What happened
Film critics gave Sunday’s Oscars ceremony mixed reviews after producers filled the show with clips from old films and made limited use of host Jon Stewart because they had only a few weeks to put together the show after the settlement of the writers’ strike. (The New York Times, free registration)

What the commentators said
Stewart’s opening monologue set the tone nicely, said Paul Brownfield in the Los Angeles Times (free registration).

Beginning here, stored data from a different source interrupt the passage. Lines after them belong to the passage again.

## sinoite (Si$_{2}$N$_{2}$O), Zn at the Si position (ZnSi), μ$_{tot}$(q = +1) = 3 μB, μ$_{tot}$(q = 0) = 2 μB, q = 0 in a metastable atomic configuration
r2SCAN results
remark: the spin is unsure; this method missed its lab check
(+1/0) defect level above the top of the valence band: 0.03 eV
(+1/0) defect level below the bottom of the conduction band: 5.60 eV

## Mo interstitial inside the layer of free-standing monolayer 2H-WSe$_{2}$
rev-vdW-DF2 results
remark: such values missed their lab check
(+2/+1) defect level above the top of the valence band: -0.29 eV
(+2/+1) defect level below the bottom of the conduction band: 1.89 eV
defect level ε(+2/+1) with respect to the vacuum level: -5.61 eV

## macedonite (PbTiO$_{3}$), As at an interstitial site (As$_{i}$)
DD-RSH-CAM results
remark: a lower state may be missing; an unsure finite-size correction; this method missed its lab check
(+5/+3) defect level above the top of the valence band: 1.16 eV
(+5/+3) defect level below the bottom of the conduction band: 2.72 eV

## Cr on Mo's site beside an adatom of H in free-standing monolayer 2H-MoS2
HSE06 results
remark: such values missed their lab check
(+1/0) defect level above the top of the valence band: 0.36 eV
(+1/0) defect level below the bottom of the conduction band: 1.86 eV
defect level ε(+1/0) with respect to the vacuum level: -6.01 eV
(0/-1) defect level above the top of the valence band: 1.74 eV
(0/-1) defect level below the bottom of the conduction band: 0.48 eV
defect level ε(0/-1) with respect to the vacuum level: -4.63 eV

## monoclinic ZrO$_{2}$, Ar at an interstitial site (Ar$_{i}$)
G0W0@r2SCAN + r2SCAN relaxation energies results
remark: the carriers may be the host's own; a lower state may be missing; the host's gap may be too narrow; the carriers probably lie mostly on the host's atoms; not converged with the cell's size; not checked against measurements
(+2/0) defect level above the top of the valence band: 1.67 eV
(0/-1) defect level above the top of the valence band: 5.15 eV

## α-Si$_{3}$N$_{4}$ (P31c), Gd at the Si position (GdSi), Wyckoff position 6c, coordinated by 4 N at an average distance of 1.74 Å
r2SCAN with HSE06 band edges results
remark: the host's gap may be too narrow; this method missed its lab check; 4f levels left out
(+1/-1) defect level above the top of the valence band: 1.81 eV
(+1/-1) defect level below the bottom of the conduction band: 4.32 eV

## Au adatom defect in free-standing monolayer InSe
HSE06 results
remark: such values missed their lab check
(+1/0) defect level above the top of the valence band: 1.34 eV
(+1/0) defect level below the bottom of the conduction band: 0.93 eV
defect level ε(+1/0) with respect to the vacuum level: -5.09 eV
(0/-1) defect level above the top of the valence band: 2.00 eV
(0/-1) defect level below the bottom of the conduction band: 0.27 eV
defect level ε(0/-1) with respect to the vacuum level: -4.43 eV

## Cl_Zr in freestanding 1L ZrNCl (β phase)
r2SCAN+rVV10 results
remark: the same atoms are lower as another defect; such values missed their lab check
(+1/0) defect level above the top of the valence band: 0.35 eV
(+1/0) defect level below the bottom of the conduction band: 1.84 eV
defect level ε(+1/0) with respect to the vacuum level: -6.60 eV
(0/-1) defect level above the top of the valence band: 0.69 eV
(0/-1) defect level below the bottom of the conduction band: 1.51 eV
defect level ε(0/-1) with respect to the vacuum level: -6.26 eV

## Ti interstitial inside the layer of free-standing monolayer 2H-MoSe$_{2}$
HSE06 results
remark: the same atoms are lower as another defect; such values missed their lab check
(+1/0) defect level above the top of the valence band: 0.11 eV
(+1/0) defect level below the bottom of the conduction band: 1.87 eV
defect level ε(+1/0) with respect to the vacuum level: -5.62 eV
(0/-1) defect level above the top of the valence band: 1.76 eV
(0/-1) defect level below the bottom of the conduction band: 0.21 eV
defect level ε(0/-1) with respect to the vacuum level: -3.96 eV

## HfZrO$_{4}$ (Pc), W at the Hf position (WHf), N↑ − N↓ equivalent to 3 μB at q = -1 and 2 μB at q = -2
r2SCAN results
remark: one charge is never the lowest (negative U); this method missed its lab check
(-1/-2) defect level above the top of the valence band: 4.16 eV
(-1/-2) defect level below the bottom of the conduction band: 0.31 eV

## zinc-blende InSb (F-43m), Cu on In's site
r2SCAN+rVV10 with HSE06 band edges results
remark: an unsure finite-size correction; spin-orbit coupling matters here, and is left out; less sure for a partly filled d or f shell; a charge may not be stable; this method missed its lab check
(-1/-2) defect level above the top of the valence band: 0.25 eV
(-1/-2) defect level below the bottom of the conduction band: 0.11 eV
experiment: InSb (F-43m): defect level above the valence band = 0.056 eV (for Cu, double acceptor, deeper level)

## sphalerite (ZnS), S vacancy (VS), global-minimum configuration found for each charge state
DD-r2SCAN results
remark: not checked against measurements
(+2/0) defect level above the top of the valence band: 1.93 eV
pressure dependence of the (+2/0) level above E$_{V}$, d(E$_{T}$ − E$_{V}$)/dP: -125 meV/GPa
pressure dependence of the (+2/0) level depth below E$_{C}$, d(E$_{C}$ − E$_{T}$)/dP: 186 meV/GPa

## alpha-quartz SiO2 (P3221), Cr on Si's site, net spin 2 μB at charge 0 and 3 μB at charge -1
r2SCAN results
remark: this method missed its lab check
(0/-1) defect level above the top of the valence band: 4.18 eV
(0/-1) defect level below the bottom of the conduction band: 2.42 eV

## Ti_ad on the Se-terminated surface of free-standing monolayer MoSSe (Janus 2H)
HSE06 results
remark: such values missed their lab check
(+2/+1) defect level above the top of the valence band: 0.17 eV
(+2/+1) defect level below the bottom of the conduction band: 1.93 eV
defect level ε(+2/+1) with respect to the vacuum level: -5.89 eV

## α-Al$_{2}$O$_{3}$, Fe at the Al position (FeAl), μ$_{tot}$(q = +1) = 2 μB, μ$_{tot}$(q = 0) = 3 μB, q = 0 in a metastable atomic configuration
HISS results
remark: a lower electronic state was found; this method missed its lab check
(+1/0) defect level above the top of the valence band: 2.21 eV
(+1/0) defect level below the bottom of the conduction band: 7.24 eV

## AlN, Pd at an interstitial site (Pd$_{i}$)
G0W0@r2SCAN + r2SCAN relaxation energies results
remark: a lower state may be missing; less sure for a partly filled d or f shell; a charge may not be stable; an unsure finite-size correction; the host's gap may be too narrow; not converged with the cell's size; not checked against measurements
(+4/+3) defect level above the top of the valence band: 0.06 eV

## 4H-SiC, La at the C position (LaC), lattice site of multiplicity 2 and Wyckoff letter b, bonded to 4 Si, bond lengths averaging 1.88 Å
HSE06 results
remark: less sure for a partly filled d or f shell; the host's gap may be too narrow; not checked against measurements
(+3/+2) defect level above the top of the valence band: 0.96 eV
(+3/+2) defect level below the bottom of the conduction band: 2.18 eV
(+2/+1) defect level above the top of the valence band: 1.71 eV
(+2/+1) defect level below the bottom of the conduction band: 1.43 eV
(+1/0) defect level above the top of the valence band: 1.96 eV
(+1/0) defect level below the bottom of the conduction band: 1.18 eV

## polar orthorhombic HfO$_{2}$ (Pca2$_{1}$), O vacancy (VO), global-minimum configuration found for each charge state
DD-r2SCAN results
remark: its two charges lie on unlike sites or axes; not checked against measurements
(+1/0) defect level above the top of the valence band: 4.35 eV
pressure dependence of the (+1/0) level above E$_{V}$, d(E$_{T}$ − E$_{V}$)/dP: -6 meV/GPa
pressure dependence of the (+1/0) level depth below E$_{C}$, d(E$_{C}$ − E$_{T}$)/dP: 17 meV/GPa

## isolated F adatom on an unsupported 1T-ZrS$_{2}$ monolayer
HSE06 results
remark: a shallow level, mostly set by the cell's size; depends on the cell's size; one charge is never the lowest in HSE06 (negative U); such values missed their lab check
(0/-1) defect level above the top of the valence band: 0.24 eV
(0/-1) defect level below the bottom of the conduction band: 1.81 eV
defect level ε(0/-1) with respect to the vacuum level: -6.87 eV

## B-Ta$_{2}$O$_{5}$, Ti at an interstitial site (Ti$_{i}$)
G0W0@r2SCAN + r2SCAN relaxation energies results
remark: a lower state may be missing; less sure for a partly filled d or f shell; a charge may not be stable; the host's gap is unsure; a doubtful quasiparticle; not converged with the cell's size; not checked against measurements
(+1/0) defect level above the top of the valence band: 4.32 eV

## Cu_Pt point defect in suspended monolayer 1T-PtSe$_{2}$
r2SCAN+rVV10 results
remark: such values missed their lab check
(-1/-2) defect level above the top of the valence band: 2.23 eV
(-1/-2) defect level below the bottom of the conduction band: -0.65 eV
defect level ε(-1/-2) with respect to the vacuum level: -3.73 eV

## alpha-quartz GeO$_{2}$ (P3$_{1}$21), Mg at an interstitial site (Mg$_{i}$)
r2SCAN with HSE06 band edges results
remark: a lower state may be missing; the host's gap may be too narrow; the carriers probably lie mostly on the host's atoms
(+2/0) defect level above the top of the valence band: 3.96 eV
(+2/0) defect level below the bottom of the conduction band: 1.52 eV

## bixbyite In$_{2}$O$_{3}$, Sc at the In position (ScIn), global-minimum configuration found for each charge state
HSEsol results
remark: not checked against measurements
(+1/0) defect level above the top of the valence band: 0.08 eV
pressure dependence of the (+1/0) level above E$_{V}$, d(E$_{T}$ − E$_{V}$)/dP: -11 meV/GPa
pressure dependence of the (+1/0) level depth below E$_{C}$, d(E$_{C}$ − E$_{T}$)/dP: 46 meV/GPa

## Ge on Sn's site in free-standing monolayer 1T-SnS2
HSE06 results
remark: depends on the cell's size; such values missed their lab check
(0/-1) defect level above the top of the valence band: 2.66 eV
(0/-1) defect level below the bottom of the conduction band: -0.13 eV
defect level ε(0/-1) with respect to the vacuum level: -4.78 eV

## A-La$_{2}$O$_{3}$, O vacancy (VO), 6-coordinate O site, mean O–La bond length 2.73 Å, spin-only moments 1 μB (charge +1) and 0 μB (charge 0)
r2SCAN results
remark: this method missed its lab check
(+1/0) defect level above the top of the valence band: 3.49 eV
(+1/0) defect level below the bottom of the conduction band: 0.74 eV

## an adatom of W on free-standing monolayer 2H-MoTe2
rev-vdW-DF2 results
remark: the same atoms are lower as another defect; its spin or shape changed in this method; such values missed their lab check
(0/-1) defect level above the top of the valence band: 1.28 eV
(0/-1) defect level below the bottom of the conduction band: -0.17 eV
defect level ε(0/-1) with respect to the vacuum level: -3.80 eV

## ZnInGaO$_{4}$ (R3m), Er at the Zn position (ErZn)
DD-RSH-CAM + a hydrogenic model with r2SCAN's band mass results
remark: the host's gap may be too wide; this method missed its lab check; 4f levels left out
(+1/0) defect level above the top of the valence band: 4.44 eV
(+1/0) defect level below the bottom of the conduction band: 0.03 eV

## zinc-blende BP, C at the P position (CP)
r2SCAN with HSE06 band edges + a hydrogenic model with r2SCAN's band mass results
remark: this method missed its lab check
(0/-1) defect level above the top of the valence band: 0.10 eV
(0/-1) defect level below the bottom of the conduction band: 1.86 eV

## cubic BAs (F-43m), interstitial Ti
DD-RSH-CAM results
remark: a lower state may be missing; less sure for a partly filled d or f shell; a charge may not be stable; this method missed its lab check
(+2/+1) defect level above the top of the valence band: 0.27 eV
(+2/+1) defect level below the bottom of the conduction band: 1.52 eV

## S-site N in free-standing 2H-WS$_{2}$ single layer
r2SCAN+rVV10 results
remark: such values missed their lab check
(+1/0) defect level above the top of the valence band: -0.15 eV
(+1/0) defect level below the bottom of the conduction band: 2.12 eV
defect level ε(+1/0) with respect to the vacuum level: -6.10 eV
(0/-1) defect level above the top of the valence band: 0.89 eV
(0/-1) defect level below the bottom of the conduction band: 1.08 eV
defect level ε(0/-1) with respect to the vacuum level: -5.06 eV

## GaP, Fe at the Ga position (FeGa)
DD-RSH-CAM results
remark: less sure for a partly filled d or f shell; this method missed its lab check
(0/-1) defect level above the top of the valence band: 0.86 eV
(0/-1) defect level below the bottom of the conduction band: 1.45 eV
experiment: GaP (F-43m): defect level above the valence band = 0.82 eV (for Fe, first acceptor, substitutional, DLTS), defect level below the conduction band = 0.26 eV (for Fe, acceptor, one of two levels)

## Sn_Si point defect in suspended monolayer MoSi$_{2}$N$_{4}$
rev-vdW-DF2 results
remark: such values missed their lab check
(0/-1) defect level above the top of the valence band: 0.36 eV
(0/-1) defect level below the bottom of the conduction band: 1.40 eV
defect level ε(0/-1) with respect to the vacuum level: -5.22 eV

The comedian called “the evening "makeup sex" after months of recrimination and stalemate between the studios and the scribes.” He noted that the prospect of canceling the Oscars reportedly sped up a settlement, and deadpanned: "So if we could, before we spend the next four to five hours giving each other golden statues, let's take a moment to congratulate ourselves."

For what? said Robert Bianco in USA Today. “Oscar has been less than scintillating before, but has it ever felt like more of a padded bore than it did Sunday night?” The nominees were largely uninspiring. And, because the show was slapped together without time for writers to work their usual magic, the audience was left watching mostly filler with Stewart lurking around “as an amusing but underemployed bystander.”

For that, said Michelle Solomon in NBC10.com, maybe we should be grateful. Stewart’s 10-minute open “didn't stray too far from his 2006 monologue or from his Daily Show mentality.” And in this election year, the worst moments were his flat political jokes. He got a few boos for his joke about how Hillary Clinton found actress Julie Christie’s portrayal of a woman who forgets her husband to be the “feel-good movie of the year.” And if a bizarrely complicated joke about Barack Obama that ended with the phrase “Gaydolf Titler” was the best he could do, maybe next year the Academy should invite Stephen Colbert to be host.

What a "disappointment," said James Poniewozik in Time.com's Tuned In blog. The first time Stewart hosted the show, in 2006, he made fun of "the conventions of the awards show itself, making him an ally of the TV audience rather than a sycophant to the stars." In his second try "he was just an Oscar host--sometimes a funny one, but a pretty conventional one, whose routine was loaded up with kiss-up softballs about how hot Colin Farrell is, what range Cate Blanchett has and what a tomcat Jack Nicholson is."